Muammar al-Qaddafi was born in the Libyan desert near the city of Sirte in 1942. He graduated with honors from the University of Libya before, like many of his children after him, pursuing a European education and doing some army training in Britain, where he first began plotting to overthrow the Libyan government. In 1969, he organized a coup that removed King Idris I. After taking power, Qaddafi launched a cultural upheaval and eventually a "people's revolution," creating a unique government system known as the "Jamahiriya"-state of the masses. Though he wields absolute power over the Libyan government, Qaddafi technically holds no formal office. He defended the system in New York on March 2006, saying, "There is no state with a democracy except Libya on the whole planet."
Here, Qaddafi makes one of his infamously long and rambling speeches to the United Nations General Assembly in New York on Sept. 23, 2009.
Here, Qaddafi poses with some of his sons in November 1986. Earlier this month, Khamis al-Qaddafi, 27, was expelled from Madrid's IE business school,where he was enrolled in a $81,320-per-year international MBA program. According to a spokesperson for the school, Khamis was expelled due to "his links to the attacks against the Libyan population." Khamis was supposed to have been in the United States doing an internship when the Libyan uprising began in February, but returned home to command his own elite special forces unit. The unit, aptly named the Khamis Brigade, was rumored to have been in charge of suppressing protests in Benghazi, was spotted fighting in Zawiya near the capital of Tripoli, and may have counted teenage mercenary fighters from Chad among its numbers.
Saif al-Islam el-Qaddafi, the second-born Qaddafi, has long been the West's favorite, but even before that, he was his father's chosen son, rumored to be next in line for Libyan leadership.

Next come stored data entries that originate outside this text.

Throughout this document, values are a machine-learned model's estimates of what the named functional would produce, not calculations or measurements. Some random noise has been added.

Within the surrogate r2SCAN+rVV10 approximation, the relaxed work of adhesion for an interface holding 9.2 atoms of N per square nanometre between Al(001) and HfSi2(111) (C49 type) (remark: this method has passed no lab check, and failed one on pairs that react) takes the value 1.4 J m⁻².
The value we adopt for the surrogate r2SCAN+rVV10 relaxed work of separation (impurity left on the energetically preferred surface) of the Ti(0001)-on-HfC(001) (rock salt type) interface carrying S impurities at 9.3e14 cm⁻² (remark: this method has passed no lab check, and failed one on pairs that react) is 1.1 J m⁻².
With surrogate r2SCAN+rVV10, the work of separation (relaxed, with the impurity staying on whichever surface gives the lower energy) for BaO(001) (rock salt type) covered first with 11.7 atoms/nm² of C and then with Pd(111) (remark: this method failed a lab check: a work of adhesion's change between two substrates) is 1.89 J m⁻².
Applied to an overlayer of Bi(0001) on CoSi2(111) (fluorite type) with Zr at an areal density of 7.4 nm^-2 at the buried interface (remark: this method has passed no lab check, and failed one on pairs that react), surrogate r2SCAN+rVV10 gives the relaxed interfacial work of separation as 2.5 J m⁻².
Note on an interface holding C at 5.0 atoms per nm² between Mg(0001) and B-terminated VB2(0001) (aluminium diboride type) (remark: not checked against measurements): relaxed separation work (lower of the values for leaving the impurity on the film or on the substrate) with surrogate r2SCAN meta-GGA is about 2.11 J m⁻².
What does surrogate r2SCAN+rVV10 give for the relaxed film-substrate work of separation of Rh(111)/WO3(010) (monoclinic tungsten trioxide type) with 9.9 F atoms per square nanometre between film and substrate (remark: this method failed a lab check: a work of adhesion's change between two substrates)? 0.62 J m⁻².
Checked the surrogate r2SCAN+rVV10 relaxed work of adhesion for Os(0001) in contact with Ga2O3(100) (β-gallia structure) across an interface containing Si at 13.3 atoms per nm² (remark: this method failed a lab check: a work of adhesion's change between two substrates) and got 0.3 J m⁻².
Within the surrogate r2SCAN meta-GGA approximation, the relaxed work of separation for NiAl(110) in contact with CoSi(001) (FeSi type) across an interface containing Cl impurities at 8.7e14 cm⁻² (remark: not checked against measurements) takes the value 0.39 J m⁻².
The relaxed separation work obtained with surrogate r2SCAN meta-GGA for Ir(111) bonded to Ta2O5(110) (B-type pentoxide type) with Cl impurities at 8.2e14 cm⁻² in between (remark: not checked against measurements) is about 0.3 J m⁻².
For reference, the surrogate r2SCAN meta-GGA relaxed interfacial work of separation for RuAl(110) in contact with YAlO3(100) (orthorhombic perovskite type) across an interface containing B at 2.6 atoms per nm² (remark: not checked against measurements) is 1.5 J m⁻².
The surrogate r2SCAN meta-GGA number for the work of separation (relaxed, with the impurity staying on whichever surface gives the lower energy) of MgF2(110) (rutile type) coated with Pb(111), with 11.4 O atoms per square nanometre at the boundary (remark: not checked against measurements) is 0.37 J m⁻².
For an overlayer of Rh(111) on ZrO2(-111) (baddeleyite structure) with Ti at an areal density of 14.3 nm^-2 at the buried interface (remark: this method failed a lab check: a work of adhesion's change between two substrates), we find the surrogate r2SCAN+rVV10 relaxed work of separation to be 2.8 J m⁻².
Surrogate r2SCAN meta-GGA puts the work of adhesion (energy per area to part the interface into relaxed surfaces, leaving the impurity where the energy is lower) for Ir(111) deposited over 7.5e14 Cr atoms per square centimetre on ZrO2(001) (baddeleyite structure) (remark: not checked against measurements) at 2.2 J m⁻².
This section concerns an overlayer of La(111) on TiN(001) (rock salt type) with B impurities at 9.0e14 cm⁻² at the buried interface (remark: not checked against measurements), whose interfacial work of separation in surrogate r2SCAN meta-GGA is 1.52 J m⁻².
Modelling the Pb(111)/La2SiO5(100) (X1 oxyorthosilicate type) interface with 1/3 ML of O (remark: not checked against measurements) with surrogate r2SCAN meta-GGA, one finds that the work of separation (relaxed separated slabs minus the joined interface, per unit area, with the impurity on its preferred side) is 0.6 J m⁻².
The value we adopt for the surrogate r2SCAN meta-GGA work of separation after relaxation of the interface between In(101) and ZrO2(111) (baddeleyite structure) containing H at an areal density of 13.5 nm^-2 (remark: not checked against measurements) is about 0.1 J m⁻².

Machine-learning estimates, not calculations

an I4/m Ta4N5(100)/Pnma PdGe(101) junction was studied in ML-r²SCAN+rVV10, where its interface separation energy equals 2.1 J/m^2.

a Pm-3m LaAlO3(110)/Pnma NdRhO3(100) junction was studied in ML-r²SCAN+rVV10, where its interface separation energy equals 3.24 J/m^2.

a P6_3/mmc RhTe(10-11)/Cmcm SrSn(010) junction was studied in ML-r²SCAN+rVV10, where its interface separation energy equals 1.42 J/m^2.

Within ML-r²SCAN+rVV10, a Fd-3m YIr2(111)/P6_3/mmc BN(0001) junction (remark: this method failed a lab check: work of separation) is found to have an interface separation energy of 0.91 J/m^2.

Pm-3m K3AuO(110) on Pnnm In4Te3(010) was studied in ML-r²SCAN+rVV10, where its interface separation energy equals 0.67 J/m^2.

Fm-3m Ag(100) on C2/c LiTa3O8(110) was studied in ML-r²SCAN+rVV10 (remark: this method failed a lab check: work of separation), where its interface separation energy equals 0.57 J/m^2.

a Fm-3m HoTe(100)/Fm-3m HfO2(111) junction was studied in ML-r²SCAN+rVV10 (remark: this method failed a lab check: work of separation), where its interface separation energy equals 0.76 J/m^2.

an I4/mmm MoSi2(101)/Fm-3m Na2S(110) junction was studied in ML-r²SCAN+rVV10 (remark: this method failed a lab check: work of separation), where its interface separation energy equals 0.77 J/m^2.

P4/mmm TiAl(110) on P4/mmm K2PdCl4(111) was studied in ML-r²SCAN+rVV10 (remark: this method failed a lab check: work of separation), where its interface separation energy equals 1.68 J/m^2.

a Fm-3m Ac(111)/P2_12_12_1 BaSiO3(001) junction was studied in ML-r²SCAN+rVV10 (remark: this method failed a lab check: work of separation), where its interface separation energy equals 0.79 J/m^2.

a P-3m1 PtS2(0001)/R-3m Ba3Nb2O8(0001) junction was studied in ML-r²SCAN+rVV10, where its interface separation energy equals 0.34 J/m^2.

a R-3 Mo3Te4(10-11)/P2_1/m Ir4Si5(001) junction was studied in ML-r²SCAN+rVV10, where its interface separation energy equals 1.13 J/m^2.

Fm-3m Au(110) on Fm-3m K2Te(110) was studied in ML-r²SCAN+rVV10 (remark: this method failed a lab check: work of separation), where its interface separation energy equals 1.04 J/m^2.

Pb(111) on B-ended MoB2(0001) (rhombohedral MoB2 structure) was studied in ML-r²SCAN+rVV10 (remark: this method has passed no lab check, and failed one on pairs that react), where its work of interfacial separation per unit area equals 1.52 J/m^2.

Within ML-r²SCAN+rVV10, Fm-3m Pt(100) on I4/mmm Tb2O2Te(103) (remark: this method failed a lab check: work of separation) is found to have an interface separation energy of 2.19 J/m^2.

Within ML-r²SCAN+rVV10, a P-42_1c Pd4Se(100)/Pnma CaSnO3(100) junction (remark: this method failed a lab check: work of separation) is found to have an interface separation energy of 1.61 J/m^2.

a P6_3/mmc Ti2AlN(0001)/I4/mcm Ta2Ni(211) junction was studied in ML-r²SCAN+rVV10, where its interface separation energy equals 5.04 J/m^2.

Within ML-r²SCAN+rVV10, a P4/mbm Hf3Si2(100)/P6/mmm CoSn(20-21) junction is found to have an interface separation energy of 3.24 J/m^2.

a P6_3/mmc MoS2(0001)/R-3m CuGaO2(01-12) junction was studied in ML-r²SCAN+rVV10, where its interface separation energy equals 0.43 J/m^2.

P41212 Ti5Si4(101) on I4/m Nb4N5(001) was studied in ML-r²SCAN+rVV10, where its interface separation energy equals 2.73 J/m^2.

Within ML-r²SCAN+rVV10, I-42d CuGaS2(101) on Pnnm FeAs2(010) is found to have an interface separation energy of 0.7 J/m^2.

Within ML-r²SCAN+rVV10, P4/mmm CuAu(101) on Pmn21 Te2SO7(110) (remark: this method failed a lab check: work of separation) is found to have an interface separation energy of 0.68 J/m^2.

a P6_3/mmc Mg(10-10)/P6_3mc ZnO(10-10) junction was studied in ML-r²SCAN+rVV10 (remark: this method failed a lab check: work of separation), where its interface separation energy equals 2.04 J/m^2.

a P6/mmm MgB2(10-11)/R-3m B(10-11) junction was studied in ML-r²SCAN+rVV10 (remark: this method failed a lab check: work of separation), where its interface separation energy equals 3.13 J/m^2.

Here, he salutes from a Russian-made tank on Sept. 7, 1999, during a military parade in Tripoli marking the 30th anniversary of the revolution that brought his father to power.
A lot of the adjectives used for Saif -- cosmopolitan, charismatic, Western-friendly, moderate -- correspond directly with the reputation he developed at the London School of Economics, from which he received a (now-disputed, thanks to charges of thesis plagiarism) Ph.D. in 2008. As Doug Flahut, one of his erstwhile classmates, reflected recently, Saif as an LSE student was reserved and thoughtful:
Although Saif's English was good, he spoke slowly, as if summoning all his mental powers to come up with the correct word. When I'd first met him I'd thought he might not be all that smart. His deliberate, measured speech combined with his obstinately practical interests struck me as pedestrian. Looking back, however, I see Saif differently. He spoke slowly because he wasn't confident in English, and he was practical because he was next in line to rule a country of six million people. You could say we had different interests.
Saif also built up his Davos-man credibility through his philanthropic endeavors: His Qaddafi International Charity and Development Foundation sent hundreds of tons of aid to Haiti after its devastating January 2010 earthquake. Saif has also spoken boldly about constitutional reform, climate change, and economic liberalization. He was lauded for convincing his father to publically renounce weapons of mass destruction in 2003.
Then, there's Saif's other side. In 2009 he reportedly paid Mariah Carey $1 million to sing four songs at a party on St. Barts. While Saif denied the report and worked to quell his partyboy lifestyle, recently released WikiLeaks cables show a growing rift among him and his brothers over succession. Apparently, he fumed about his father's increasingly close relationship with his brother Muatassim, who serves as Qaddafi pre's security advisor. According to onecable, "Saif reportedly bridled at the fact that Muatassim accompanied Muammar al-Qadhafi on the latter's visit to Moscow, Minsk and Kiev last year ... and played a key role in negotiating potential weapons contracts."
Saadi Qaddafi, believed to be the third-oldest son, is a former soccer player who once had a brief career with Italy's Perugia club. He now runs the Libyan Football Federation and dabbled in Hollywood, serving as the main investor of a film production company. Saadi gave $100 million to the production company Natural Selection, which has recently released a number of films including The Experiment, starring Forrest Whitaker and Adrian Brody. Natural Selection has since apologized for taking Qaddafi money.